Boundaries also shouldn’t be implemented to try and change a partner.

“It’s not about trying to manipulate the negative stuff,” Preece states. “Accept them for who they are. If they’re not right and you’re not compatible, set them free to meet someone else.”

There are a variety of different ways you can go about setting boundaries. Here are four approaches to get you started:

Begin early

It’s much easier to introduce boundaries at the start of or earlier on in a relationship, rather than years down the road — especially once habits and routines have been established and both partners are more emotionally invested.

But if it’s a little late for that tip, don’t worry. Installing boundaries at any point is still better than imposing upon each other until it frays your bond completely.

Conversation is key

No matter how awkward you might feel talking about your emotions or bringing up trickier subjects, a two-way discussion is vital in boundary setting.

“Communication is key to relationships,” Gabb says, and “you do need to have [conversations], even if they’re really difficult things to talk about, like sex.”

Not only do these discussions help both partners understand the extent and rules of the boundary, but they provide an opportunity to explain why you value a particular boundary.

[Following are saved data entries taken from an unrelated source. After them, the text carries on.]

Task: estimate the ML-r²SCAN result for GaRh5Ni2 in I4/mmm.
Answer: interband imaginary permittivity ε″ at 0.75 eV 101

# Estimates from a network trained on simulations for materials that may not exist

- rhombohedral NH4AlAsO4F [R3m]: ML-r2SCAN+rVV10 and r2SCAN polaron binding energy for electrons 172 meV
- a-B39H29Si19C13 (mass density 1.914 g cm⁻³): ML-r2SCAN+rVV10 (remark: a learned potential made the glass) Young's modulus 109 GPa
- a-(HfO2)0.895(Ta2O5)0.055(La2O3)0.05: ML-r2SCAN (remark: a learned potential made the glass) total dielectric constant (electronic + ionic) 19.9
- P63/mmc MoS2(0001) on P4/mbm KAlF4(001): ML-r2SCAN+rVV10 with HSE06 band edges valence band discontinuity ΔE_v (positive if higher in MoS2) 2.38 eV
- a-(Al2O3)0.481(SiO2)0.45(Y2O3)0.07: ML-HSE06 (remark: a learned potential made the glass) predicted E_gap (incl. tail states) 5.53 eV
# Estimates from a network trained on simulations for real and hypothetical materials

Ac₂I₂O₄Si in P1̄ by ML-r2SCAN+rVV10 → hole effective mass mh* 1.5 m_0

{"formula": "Fm-3m CaF2(110) on Fm-3m YB12(110), fit 3", "xc": "ML-r2SCAN+rVV10", "remark": "this method failed a lab check", "work of separation [J/m²]": 1.12}
{"formula": "HoCuS2 (holmium copper sulfide)", "sg": "Pnma", "case": "Zr_Ho center", "xc": "ML-HSE06", "remark": "further charges may be stable; 4f levels left out", "transition level above valence band (+1/0) [eV]": 1.80}
{"formula": "TaB2 (tantalum boride)", "sg": "P6/mmm", "xc": "ML-r²SCAN", "mean linear thermal expansion at 300 K [ppm/K]": 7.1}
{"formula": "Hg0.25Cd0.75Te/Hg0.25Mg0.75Te on In0.875Ga0.125Sb(001)", "xc": "ML-HSE06 + spin-orbit coupling", "remark": "this method failed a lab check", "hole barrier from the first layer into the second [eV]": 0.45}
{"formula": "Ra4MgO5 (radium magnesium oxide)", "sg": "R-3m", "case": "(10-110) surface", "xc": "an ML model of the study of adsorption in HSE06+D4 (starting from r2SCAN's structures)", "adsorption energy of F by HSE06+D4 [eV]": -0.38}
{"formula": "intermetallic YNiIn6", "sg": "P4/mmm", "case": "neutral V_Y center, Y-rich", "xc": "ML-r²SCAN", "formation energy [eV]": 1.74}
{"formula": "LiHSO4", "sg": "P21/c", "case": "(001) surface, from the bulk band edges", "xc": "ML-HSE06", "ionization energy [eV]": 9.11}
{"formula": "TlGdTe2 (thallium gadolinium telluride)", "sg": "R-3m", "xc": "ML-r²SCAN", "shear modulus [GPa]": 19.7}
Machine-learning estimates for possibly hypothetical materials

| compound | symmetry | functional | remark | result |
|---|---|---|---|---|
| Ga₀.₉₃₇₅In₀.₀₆₂₅P/MgS, pseudomorphic on AlAs₀.₆₈₇₅P₀.₃₁₂₅(001) | - | ML-HSE06 + spin-orbit coupling | this method failed a lab check | conduction band discontinuity ΔEc (positive if higher in MgS) 0.38 eV |
| SnKF₅ | C2/c, no. 15 | ML-r2SCAN | - | hole effective mass 15.2 m_e |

| compound | space group | case | method | VBM depth below vacuum [eV] |
|---|---|---|---|---|
| La3MoO6 | P21/c | (010) surface, from the bulk band edges | ML-r2SCAN | 3.6 |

## Sr2Ru2O7 (Fd-3m)
ML-r2SCAN results
effective mass of holes: 2.30 m0

## C5 Mg1 Y8 (C2/m)
ML-r2SCAN results
estimated VBM–CBM gap: 0.00 eV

# ML estimates for known or invented materials

Calculations on Al17 Ba3 Cu1 S20 Se8 in P2₁ (evaluated at temperature T = 300 K) with ML-DFT (r2SCAN) yield a lattice thermal conductivity κl in the absence of isotopic disorder of 0.75 W/m-K.
Calculations on thallium indium diselenide (TlInSe₂) in Fd3̄m (temperature: 300) with ML-DFT (r2SCAN) yield a mean κ_lat at 300 K with no phonon–isotope scattering (r2SCAN phonon BTE) of 0.78 W/m-K.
Estimates, from a fitted model

Columns: ML-estimated bulk modulus [GPa]; ML-estimated melting temperature T_m [K]
KNi4Sb12 is 73 1000
AsPt is 154 1200
H9MnSr is 32.3 710
HgS0.19Se0.81 (F-43m) is 56 1000
Ba2GaTaO6 is 164 2200
Hf0.8Zr0.2V2O7 is 55 1600
H2NO3Rb3Ti (P-1) is 29.1 850
AlGdO4 is 171 2000
Be4Si2O7(OLi)2 (Cmc21) is 108 1600
KInSi1.92Ge0.08O6 is 87 1700
O6Sc3Tb is 178 2500
LaRu4Se12 is 92 1400
BrO is 8.9 270
C2MgS2Sb2 is 29.4 850
Cu0.96Co0.04SiO3 is 66 1400
ORe3 is 352 2400
Tb2CaCo2O7 (I4/mmm) is 169 1900
BrFZn is 32.4 820
AuCe2In8 is 66 1300
Mg(ClO3)2 is 21.3 510
Fe5O9Sm is 189 1700
cubic perovskite CaF3K is 50 1400
MgMoO11Sm2Sn2 is 141 1700
Pr2Nb2O9 is 141 1900
Cu3Fe6Ga4Hg2Te20 is 37.2 940
LaNi4P12 is 135 1400
Ta1.6Mn1.4 (P63/mmc) is 200 2200
F2 is 4.01 78
Au6Ca14Er3 is 35.1 1000
Rb4ZnCd4Se7O28 is 35.0 970
NiRe (P6_3/mmc) is 287 2200
LaNdTe3 (P-1) is 52 1700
{"compound": "oxygen in palladium at 600 K", "method": "ML-DFT (r2SCAN)", "Gibbs energy of GB segregation [eV]": -0.55}
{"compound": "phosphorus in cobalt at 900 K", "method": "ML-DFT (r2SCAN)", "Gibbs energy of GB segregation [eV]": -0.83}
{"compound": "Ni in Rh at 400 K", "method": "ML-DFT (r2SCAN)", "Gibbs energy of GB segregation [eV]": -0.20}
{"compound": "chromium in ruthenium at 850 K", "method": "ML-DFT (r2SCAN)", "Gibbs energy of GB segregation [eV]": -0.18}
{"compound": "N in Pd at 650 K", "method": "ML-DFT (r2SCAN)", "Gibbs energy of GB segregation [eV]": -0.35}
{"compound": "cobalt in platinum at 700 K", "method": "ML-DFT (r2SCAN)", "Gibbs energy of GB segregation [eV]": 0.05}
{"compound": "cadmium in copper at 850 K", "method": "ML-DFT (r2SCAN)", "Gibbs energy of GB segregation [eV]": -0.49}
{"compound": "molybdenum in palladium at 550 K", "method": "ML-DFT (r2SCAN)", "Gibbs energy of GB segregation [eV]": -0.18}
Estimates, from a fitted model

Similarly, the ML-estimated C11 of Ti0.16V0.84 is 220 GPa.
Pr2Ti2O7 (praseodymium titanate) exhibits an ML-estimated elastic constant c11 of 366 gigapascals.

Estimates from a network trained on simulations for real and hypothetical materials (not calculations):

| compound | functional | result |
|---|---|---|
| rhenium monosilicide/Cd$_2$SeTe (001) contact | ML-DFT (r2SCAN) | γ$_{int}$ 1.62 J m-2 |
| bismuth (01-12)–single-layer gallium selenide interface | ML-r²SCAN+rVV10 | work per unit area to rigidly separate the interface 0.28 J m-2 |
# Predictions of a model fitted to DFT for materials that may not exist

Calculations on KTa0.25Nb0.75O3/Ba0.5Sr0.5TiO3 on BiInO3(001) with an ML model of a dielectric-dependent hybrid + SOC (remark: this method failed a lab check) yield an E$_c$(Ba$_{0.5}$Sr$_{0.5}$TiO$_3$) - E$_c$(KTa$_{0.25}$Nb$_{0.75}$O$_3$) of 0.32 eV.
Calculations on a (010) slab of Au$_3$Ga(NO$_2$)$_4$(NO$_3$)$_{16}$ (P$\bar{1}$) with ML-r2SCAN+rVV10 yield a surface energy σ of 0.22 J/m^2.
With ML-DFT-PBEsol, we obtain for Y$_{63}$Ge (Fmm2) a shear modulus G of 24.5 GPa.
Calculations on CoSbAsO$_6$ (P$\bar{3}$1c) with ML-r2SCAN+U yield a m$_h$ of 7.4 m_0.
Calculations on Y2Zn5Fe3Rh6Au (I4mm) with ML-DFT-PBEsol yield a room-temperature resistivity of 26.8 micro-ohm cm.
With ML-r2SCAN with HSE06 band edges, we obtain for a NiAs$_2$/ZnO(000$\bar{1}$) Schottky contact (remark: this method failed a lab check) an n-type Schottky barrier height of 0.66 eV.
With ML-r2SCAN+rVV10, we obtain for amorphous Hf$_{0.56}$Mg$_{0.44}$O$_{1.56}$ (remark: a learned potential made the glass) a volumetric mass density of 7.38 g/cm³.
Calculations on the (101) surface of Ca2In6Ag7 (Pca21) with ML-DFT-r2SCAN yield a work function of 3.92 eV.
Output of a DFT surrogate for materials that may not exist.

When the In_Sc + Sc_In antisite pair in hexagonal Sc3In (P6_3/mmc, #194) (charge: 0) is calculated with ML-r²SCAN, the energy required to interchange two atoms on nearby lattice sites is 1.5 eV.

formula; space group; method; distance to the next conduction band of its spin [eV]
KFeSb; Pmn21; ML-r2SCAN+rVV10; 0.02
In₇OsPdCl₁₅ (indium osmium palladium chloride); Fddd, No. 70; ML-r2SCAN+rVV10; 0.04
Re2WS6; P321; ML-r2SCAN+U; 0.03
SrLa2CoS5; I4/mcm; ML-r2SCAN; 0.17
Sr₂PuCl₆ (strontium plutonium chloride); C2/m, No. 12; ML-r2SCAN+rVV10; 0.27
Gd₄FeOS₆; P6₃mc, No. 186; ML-r2SCAN; 0.04
RbCa₂SnRuS₆; C2/m, No. 12; ML-r2SCAN+rVV10; 0.67
K₂IrI₄Br₂; C2/m, No. 12; ML-r2SCAN+rVV10; 1.26
Cs₂Mn(CO₃)₂; C2/m, No. 12; ML-r2SCAN+U; 0.29
KGaIr₂O₈ (potassium gallium iridium oxide); Cc, No. 9; ML-r2SCAN+U; 0.04
LiV(HTaO₄)₂; P2₁2₁2, No. 18; ML-r2SCAN+U; 0.01
Mn₄CrBi₂F₁₈ (manganese chromium bismuth fluoride); Ibca, No. 73; ML-r2SCAN+U; 0.13
K₂Ni₂UTe₄ (potassium nickel uranium telluride); P-1, No. 2; ML-r2SCAN+rVV10; 0.08
C₂₈H₃₄Cl₄Fe₂N₄O₂; P1, No. 1; ML-r2SCAN+rVV10; 0.09
RbTlOsCl₆ (rubidium thallium osmium chloride); P312, No. 149; ML-r2SCAN+U+rVV10; 0.01
CeAs2O4F; Pbca; ML-r2SCAN+U; 0.01
PdV₃(PO₄)₄; Pm, No. 6; ML-r2SCAN+U; 0.14
ZnCrP2S7; C2; ML-r2SCAN+rVV10; 0.44
Y₆MnGe₂O₁₄; P1, No. 1; ML-r2SCAN; 0.86
Ca₄MnSe₄Te; Imm2, No. 44; ML-r2SCAN; 0.20
Ce₃(ScO₃)₂Cl₃; P6₃/m, No. 176; ML-r2SCAN+U; 0.01
K2Mn3F8; C2/m; ML-r2SCAN+U; 2.11
K₅MnTlFe₂Cl₁₄; P2₁/c, No. 14; ML-r2SCAN+U+rVV10; 0.01
MgBRu2I4O4F; P21; ML-r2SCAN; 0.01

Surrogate-model predictions for possibly hypothetical materials (not calculations):

KYbP2O7·2H2O (space group P2_1/c) was studied in ML-r2SCAN shifted to the HSE06 gap, where its direct-transition absorption coefficient α(589 nm) equals 0 per μm. Ag2FeCS4 (space group I-42m) was studied in ML-r2SCAN shifted to the HSE06 gap, where its direct-transition absorption coefficient α(589 nm) equals 0 per μm. Within ML-r2SCAN shifted to the HSE06 gap, Cs3AcP2O8 (space group P2_1) is found to have a direct-transition absorption coefficient α(589 nm) of 0 per μm. RbCdInF6 (space group Imma) was studied in ML-r2SCAN shifted to the HSE06 gap, where its direct-transition absorption coefficient α(589 nm) equals 0 per μm.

{"formula": "amorphous P12.4Ti12.1Al8.2O67.4", "xc": "ML-r2SCAN with HSE06's shift", "remark": "a learned potential made the glass; this method failed a lab check", "estimated optical band gap Eg from the Tauc plot [eV]": 4.34}
{"formula": "Fm-3m RbCl(100) on Fm-3m K2O(111)", "xc": "ML-r2SCAN+rVV10 with HSE06 band edges", "valence band offset ΔEv (positive if lower in K2O) [eV]": -3.78}
{"formula": "tetragonal PdIn4Au4", "sg": "No. 139", "xc": "ML-r2SCAN", "compression modulus [GPa]": 99}
{"formula": "rhombohedral Sc2CuZn16 (10-14) surface", "sg": "No. 160", "xc": "ML-r2SCAN", "surface energy per unit area [J/m^2]": 1.29}
{"formula": "amorphous iron-molybdenum-boron-phosphorus (36 at.% Fe, 27 at.% Mo, 13 at.% B and 24 at.% P)", "xc": "ML-r2SCAN", "remark": "a learned potential made the glass", "density [g cm⁻³]": 7.39}
{"formula": "orthorhombic Cs2Se2", "sg": "No. 55", "xc": "ML-HSEsol", "remark": "without LO-TO splitting", "highest Γ-point phonon frequency [cm⁻¹]": 248}
{"formula": "trigonal In18RuMoReO36", "sg": "No. 143", "xc": "ML-r2SCAN", "estimated bandgap energy [eV]": 1.29}
{"formula": "monoclinic As2Ti5N3", "sg": "No. 5", "xc": "ML-PBEsol", "compression modulus [GPa]": 200}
Values estimated by a neural network for possibly hypothetical materials (not simulated directly):

| compound | symmetry | method | result |
|---|---|---|---|
| SrSi6N8(152) surface | Imm2 | ML-DFT (r2SCAN) | VBM depth below vacuum 5.29 eV |
| Ag2MnSnS4 | Pmn21 | ML-hybrid DFT (HSE06) | predicted electronic band gap 1.72 eV |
LaYSc2 [Amm2] was studied in ML-r2SCAN meta-GGA, where its K0 equals 39.6 GPa.
double-layer GaNH3F3 was studied in ML-r2SCAN+rVV10 (remark: this method failed a lab check), where its ideal work of separation equals 0.538 J m-2.
Within ML-r2SCAN meta-GGA, Rb4CdV5O15Cl [P4, no. 75] is found to have an estimated energy band gap of 2.64 eV.
Within ML-HSE06 hybrid DFT, magnesium replacing yttrium (Mg_Y) in Y2(CN2)3 [R-3c, no. 167] (remark: further charges may be stable) is found to have a (−1/0) acceptor level above the valence band of 0.71 eV.
Lu2Te4O11 [C2/c, no. 15] was studied in ML-r2SCAN+U, where its shear modulus equals 42.8 GPa.
the ZnCdSe (37.5% Zn)/InAlAs (31.25% In) heterojunction on a (001) InP substrate was studied in ML-HSE06 + spin-orbit coupling (remark: this method failed a lab check), where its conduction band offset Ec(In0.3125Al0.6875As) − Ec(Zn0.375Cd0.625Se) equals 0.72 eV.
Within an ML model of a dielectric-dependent hybrid + spin-orbit coupling, the BiAlO3/KNbO3 heterojunction on a (001) SrGeO3 substrate (remark: this method failed a lab check) is found to have a conduction band offset Ec(KNbO3) − Ec(BiAlO3) of -0.60 eV.
Within an ML model of a dielectric-dependent hybrid + spin-orbit coupling, the β-Al0.75In0.25GaO3/β-AlGaO3 heterojunction on a (010) β-In0.25Ga1.75O3 substrate (remark: this method failed a lab check) is found to have a valence band offset Ev(β-Al0.75In0.25GaO3) − Ev(β-AlGaO3) of 0.01 eV.
amorphous 86.9Bi2O3–13.1BaO (mol%) was studied in ML-r2SCAN+rVV10 (remark: a learned potential made the glass), where its dens. equals 8.03 g/cm^3.
Within ML-r2SCAN meta-GGA, CaBe2C3N6 [P-1, no. 2] (temperature: 300) is found to have an average lattice thermal conductivity κL at 300 K without isotope scattering (Boltzmann transport equation, r2SCAN) of 6.0 W m⁻¹ K⁻¹.
Ba2AuGa5 [Cmcm] was studied in ML-r2SCAN meta-GGA, where its formation energy equals -0.53 eV per atom.
Within ML-r2SCAN+rVV10, double-layer NaOAg (remark: this method failed a lab check) is found to have an ideal work of separation of 0.355 J m-2.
| Formula | Functional | Remark | Valence offset (film less substrate) [eV] |
|---|---|---|---|
| Pnma Ca2Ge(001) on Pm-3m SrMnO3(100) | ML-r²SCAN+rVV10 with HSE06 band edges | - | 1.99 |
| P42/mnm FeF2(001) on Fm-3m MnS(100) | ML-r²SCAN+rVV10 with HSE06 band edges | - | -0.50 |
| cubic Si(111)/palmierite-type Sr3V2O8(01-12) interface | ML-r²SCAN+rVV10 with HSE06 band edges | - | 3.87 |
| spinel MgSc2S4(110)/cubic Ge(110) interface | ML-r²SCAN+rVV10 with HSE06 band edges | - | -2.32 |
| orthorhombic GdAlO3(100)/cubic Rb2O(100) interface, coincidence cell 2 | ML-r²SCAN+rVV10 with HSE06 band edges | 4f levels left out | -4.19 |
| P-3m1 Mg3Sb2(0001) on Fd-3m C(100) | ML-r²SCAN+rVV10 with HSE06 band edges | - | 0.68 |
| cubic PtP2(100)/tetragonal SnO2(110) interface | ML-r²SCAN+rVV10 with HSE06 band edges | - | 2.37 |
| hexagonal BeO(11-20)/cubic K2PdCl6(111) interface | ML-r²SCAN+rVV10 with HSE06 band edges | - | -0.34 |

Surrogate-model predictions for real and hypothetical materials (not first-principles results)

HfN(100)/ML SnSe<sub>2</sub> junction by ML-r²SCAN+rVV10 with HSE06 band edges (remark: this method failed a lab check) -> Schottky barrier height for electrons 0.00 eV
monolayer arsenene on VTe2 by ML-r²SCAN+rVV10 with HSE06 band edges (remark: this method failed a lab check) -> Schottky barrier height for electrons 1.19 eV
Ni(111)/ML GeS junction by ML-r²SCAN+rVV10 with HSE06 band edges (remark: this method failed a lab check) -> Schottky barrier height for electrons 0.93 eV
ZrSiS/ML HfS<sub>2</sub> junction by ML-r²SCAN+rVV10 with HSE06 band edges (remark: this method failed a lab check) -> Schottky barrier height for electrons 0.27 eV
PtTe/ML PbI<sub>2</sub> junction by ML-r²SCAN+rVV10 with HSE06 band edges (remark: this method failed a lab check) -> Schottky barrier height for electrons 0.56 eV
monolayer WSe2 on Ag(110) by ML-r²SCAN+rVV10 with HSE06 band edges (remark: this method failed a lab check) -> Schottky barrier height for electrons 0.49 eV
monolayer Bi2Se3 on Ta2Se by ML-r²SCAN+rVV10 with HSE06 band edges (remark: this method failed a lab check) -> Schottky barrier height for electrons -0.78 eV
CuZn(110)/ML TiS<sub>3</sub> junction by ML-r²SCAN+rVV10 with HSE06 band edges (remark: this method failed a lab check) -> Schottky barrier height for electrons 0.18 eV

Approximate values from a learned model for real and hypothetical materials (not calculations):

ML-r2SCAN+rVV10 run on Y2SnSe4 (space group C2/m), at 300 K finished: percentage share of four-phonon interactions in the scattering of heat-conducting phonons = 14.3
ML-r2SCAN meta-GGA run on monoclinic Tb₆CSe₅ (space group C2/m, monoclinic) finished: solar energy absorption of an opaque layer = 53.1 %
ML-r2SCAN+rVV10 run on linarite (PbCu(SO₄)(OH)₂) finished: κL,min = 0.90 W/m-K
ML-r2SCAN meta-GGA run on rhombohedral Sc₁₆Al₃Zn₂GaCu₆Ir₄ (space group R3̄m, rhombohedral) finished: saturation magnetisation μ_0M_s = 0.026 T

Formula; Symmetry; Method; Result
Cs2CdGe; Cmcm; ML-r2SCAN meta-GGA; energy of cohesion 1.8 eV per atom
SrCaGa2; Pmc21, orthorhombic; ML-r2SCAN meta-GGA; imaginary dielectric function ε_2(633 nm) 16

According to ML-r²SCAN, monoclinic Cu₅MoO₄ (copper molybdenum oxide) (C2/c) has a bulk elastic modulus of 110 GPa. At the ML-r²SCAN level, tetragonal intermetallic Nb₄PdGa (P4/mcc) shows a bulk elastic modulus of 186 GPa. According to ML-r2SCAN+U, cubic NaZrV₆Te₉O₅ (P2₁3) has a bulk elastic modulus of 39.6 GPa. According to ML-r2SCAN+rVV10, monoclinic RuSc₂Ge₆SbTe₁₂ (Cc) has a bulk elastic modulus of 39.8 GPa. According to ML-PBEsol, rhombohedral Zr₆Be₂BN₆ (R-3m) has a bulk elastic modulus of 248 GPa. According to ML-r2SCAN+rVV10, cubic Pt₃₂VP₃₁ (platinum vanadium phosphide) (P-43m) has a bulk elastic modulus of 187 GPa. According to ML-r2SCAN+rVV10, monoclinic Na₂PtS₃ (sodium platinum sulfide) (C2/m) has a bulk elastic modulus of 58 GPa. At the ML-PBEsol level, Sr2In3N2 (I4/mmm) shows a bulk elastic modulus of 65 GPa. According to ML-r2SCAN+rVV10, tetragonal trimercury dinitride (Hg₃N₂) (P4₂/nmc) has a bulk elastic modulus of 55 GPa. At the ML-r²SCAN level, Mg8Nb8P9N4 (C2/m) shows a bulk elastic modulus of 140 GPa. According to ML-r²SCAN, SrY4Si3Ni9Ag (P1) has a bulk elastic modulus of 110 GPa. At the ML-r²SCAN level, rhombohedral Ca₃MgTe₄ (calcium magnesium telluride) (R-3m) shows a bulk elastic modulus of 41.8 GPa. At the ML-r2SCAN+rVV10 level, trigonal Ti₅Te₆Se₄ (P-3m1) shows a bulk elastic modulus of 32.6 GPa. According to ML-r²SCAN, tetragonal Sc₅Si₂Se₃ (I4₁/amd) has a bulk elastic modulus of 84 GPa. According to ML-r²SCAN, Sc6Ga2CO (P4/mmm) has a bulk elastic modulus of 109 GPa. According to ML-r²SCAN, orthorhombic intermetallic Sc₃NbNi₄ (Pmna) has a bulk elastic modulus of 128 GPa.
a-SiAlSrOxNy (Si:Al:Sr = 46:32:22, O:N = 68:32) | an ML model of a learned potential | mass density ρ_m 3.22 g/cm³
Gd4Y3Bi4As (space group Pnma) | ML-r2SCAN+rVV10 | B_0 65 GPa
cubic V-Zn-Ni-Mo compound VZn20Ni10Mo (space group F-43m) | ML-r2SCAN | predicted band gap E_g 0.00 eV
monoclinic Mg2CaWO6 (magnesium calcium tungsten oxide) (space group P21/c) | ML-r2SCAN (remark: without LO-TO splitting) | highest-frequency Γ mode without LO–TO splitting 841 cm^-1
TiRe(110) [Pm-3m] on top of LiAlGe(110) [F-43m] | ML-r2SCAN+rVV10 with HSE06 band edges (remark: this method failed a lab check) | Schottky barrier Φ_n 0.13 eV
monolayer MoSi2N4 on an Al(100) electrode | ML-r2SCAN+rVV10 | unrelaxed work of separation W_sep 0.30 J m-2
tetragonal ScAl5Zn2Te11 (scandium aluminum zinc telluride) (space group P-42m) | ML-r2SCAN (remark: without LO-TO splitting) | highest-frequency Γ mode without LO–TO splitting 353 cm^-1
orthorhombic As1 K1 Mo1 O6 (space group Pnma) | ML-HSE06 | predicted band gap E_g 4.24 eV
hexagonal Sc-Ir-Pd compound ScIr5Pd (space group P63/mmc), (10-12) facet | ML-r2SCAN | meta-GGA (r2SCAN) adsorption energy for *H -0.80 eV
Sb2AsS2(20-1) [C2/m]/WS2(0001) [P63/mmc] heterojunction | ML-r2SCAN+rVV10 with HSE06 band edges | VBO (Sb2AsS2 relative to WS2) 0.87 eV
tetragonal Cd2 P4 Si1 Sn1 (space group I-4), Bi at the Sn position (Bi_Sn) | ML-HSE06 (remark: further charges may be stable) | E(+/0) - E_VBM 1.09 eV
VIr3(110) [Pm-3m]/TiSi2(010) [Cmcm] interface | ML-r2SCAN+rVV10 (remark: this method failed a lab check) | work of separation 5.58 J m-2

| Crystal | Symmetry | Theory | Conduction spin splitting coefficient α [eV Å] |
|---|---|---|---|
| Si4H10N8O6Sr | P-1 | ML-r2SCAN+SOC | 0.000 |
| Al3P6S2N3Cl6 | P21/c | ML-r2SCAN+SOC | 0.000 |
La2IrAgBi4 (P-4m2) | ML-r²SCAN+rVV10 | plasma frequency 3.98 eV
Yb6Al3Cu2Si4 (No. 159) | ML-DFT (r2SCAN) | plasma frequency 1.77 eV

According to ML-r²SCAN+rVV10, LaS(100) with a Ni₃Sn₄(100) overlayer (remark: this method failed a lab check) has a work of separation of 2.0 J/m².
According to ML-r²SCAN+rVV10 with HSE06 band edges, the Td-MoTe₂–1L MoSi₂N₄ interface (remark: this method failed a lab check) has an electron barrier of 1.0 eV.
At the ML-r²SCAN with hybrid band edges level, a-In₀.₇B₀.₃O₁.₀₉N₀.₂₇ deposited on Ge₇Sn (remark: a learned potential made the glass; this method failed a lab check) shows an electron barrier of 0.4 eV.
At the ML-r²SCAN with HSE06's shift level, a-Hf₂₂.₆Al₄.₄Zr₄.₄Nb₂.₄O₆₆.₃ (remark: a learned potential made the glass; this method failed a lab check) shows a predicted Tauc gap of 4.6 eV.
At the ML-r²SCAN+rVV10 level, rhombohedral Cs₂HgSeBr₆ (space group No. 155) shows a static dielectric constant of 10.
At the ML-HSE06 on a learned potential's paths level, V_Ba migration in orthorhombic Ba₂ZnO₅ (space group No. 62) (ion charge: 2, path: the easiest) shows a migration barrier of 1.2 eV.
At the ML-r2SCAN level, HoSbO4 (space group I41/amd) shows an electronic permittivity of 3.6.
At the ML-r2SCAN level, the (1-10) surface of Be5Si5Pt6Au4 (space group P-1) shows a work function of 4.9 eV.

# Properties predicted by machine learning for real and hypothetical materials (not simulated directly)

| formula | symmetry | system | method | energy to exchange two nearby atoms [eV] |
|---|---|---|---|---|
| Cr2VGa | No. 225 | paired Ga-on-V and V-on-Ga antisites, charge: 0 | ML-r²SCAN | 0.45 |
| UCrB4 | Pbam | B and Cr on each other's sites, charge: 0 | ML-r²SCAN | 4.47 |
| Hf3Ag4 | No. 148 | paired Ag-on-Hf and Hf-on-Ag antisites, charge: 0 | ML-r²SCAN | 1.19 |
| LaGeBO5 | No. 144 | paired B-on-Ge and Ge-on-B antisites, charge: 0 | ML-r²SCAN | 1.27 |
| SrNi2OsO8 | No. 15 | paired Os-on-Ni and Ni-on-Os antisites, charge: 0 | ML-r²SCAN | 1.94 |
| TiReB | No. 189 | paired Ti-on-Re and Re-on-Ti antisites, charge: 0 | ML-r²SCAN | 1.13 |
| CaTh(PO4)2 | No. 7 | paired Ca-on-P and P-on-Ca antisites, charge: 0 | ML-r²SCAN | 5.10 |
| CaScMgPt2 | I-4m2 | Sc and Pt on each other's sites, charge: 0 | ML-r²SCAN | 2.69 |
| Sc2AsSe | No. 141 | paired Sc-on-As and As-on-Sc antisites, charge: 0 | ML-r²SCAN | 6.87 |
| PdBi6Se9 | C2/m | Pd and Bi on each other's sites, charge: 0 | ML-r2SCAN+rVV10 | 1.10 |
| AgPS2 | No. 122 | paired P-on-Ag and Ag-on-P antisites, charge: 0 | ML-r²SCAN | 2.38 |
| MgAl3 | No. 166 | paired Al-on-Mg and Mg-on-Al antisites, charge: 0 | ML-r²SCAN | 0.55 |
| Fe3Ir | No. 225 | paired Fe-on-Ir and Ir-on-Fe antisites, charge: 0 | ML-r²SCAN | 0.25 |
| Ni4Rh7Ge6 | No. 229 | paired Ge-on-Rh and Rh-on-Ge antisites, charge: 0 | ML-r²SCAN | 1.85 |
| La2IrPtZn | No. 129 | paired Zn-on-La and La-on-Zn antisites, charge: 0 | ML-r²SCAN | 2.30 |
| PdMnSn | No. 189 | paired Mn-on-Pd and Pd-on-Mn antisites, charge: 0 | ML-r²SCAN | 0.50 |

Plus, 2016 research suggests that couples who check in regularly and open up experience greater relationship satisfaction overall.

These conversations can also help nip concerns in the bud before they boil over into a full-blown argument.

They don’t need to happen every week, either, notes Gabb: “The important thing is that you’re communicating with each other and recognizing when you need to have that conversation.”

Use ‘I’ statements

As the old saying goes, it’s not what you say but how you say it — and this definitely applies to boundaries.

“I think all communication should start with ‘I feel,’” Gabb states. If you lead with superlative or accusatory statements (like “you always” or “you never”), then “you’re going to be hit with a brick wall of ‘That’s not what I think.’”

“Nobody wants to be criticized or rejected,” adds Preece.

And once those defensive barriers come up, it can be hard to get the conversation back on track. Treat others how you like to be treated, so aim to set boundaries with kindness.

Giving more specific examples can also help support your point and make it seem less of an overarching attack.

It’s OK to ask for space

Whether you’re just starting out with a partner or have been with them for a while, it’s totally acceptable to desire —and ask for — some me time.

“It might be that you have a really demanding job, and you need half an hour of debrief time when you come home where you don’t talk,” Gabb says. “It’s about ‘This is what I need, how can we make it happen?’”

There’s a chance your partner might see this request as a form of rejection, so it’s important to take their feelings into account and explain this isn’t the case.

“Talk about why you need it and why it’s meaningful to you,” suggests Gabb. “Recognize how the other person may feel, and work with them [through] that.”

Having boundaries is an expected and healthy aspect of good relationships — so don’t be afraid to determine where they lie for yourself, for your partner, and as a couple.

Think of them as a framework rather than rigid guidelines.

“Nothing is set in stone. Everything is flexible, and every relationship is different,” Preece says — although it’s always important to remember you should “never do anything just to please someone else. Only do things you want to when you’re ready.”

Events can occur throughout your relationship that’ll cause boundaries to shift, notes Gabb, including:

Ultimately, says Preece, it all comes down to how you handle these changes together: “You deal with it because you’re a team, and you respect each other’s side.”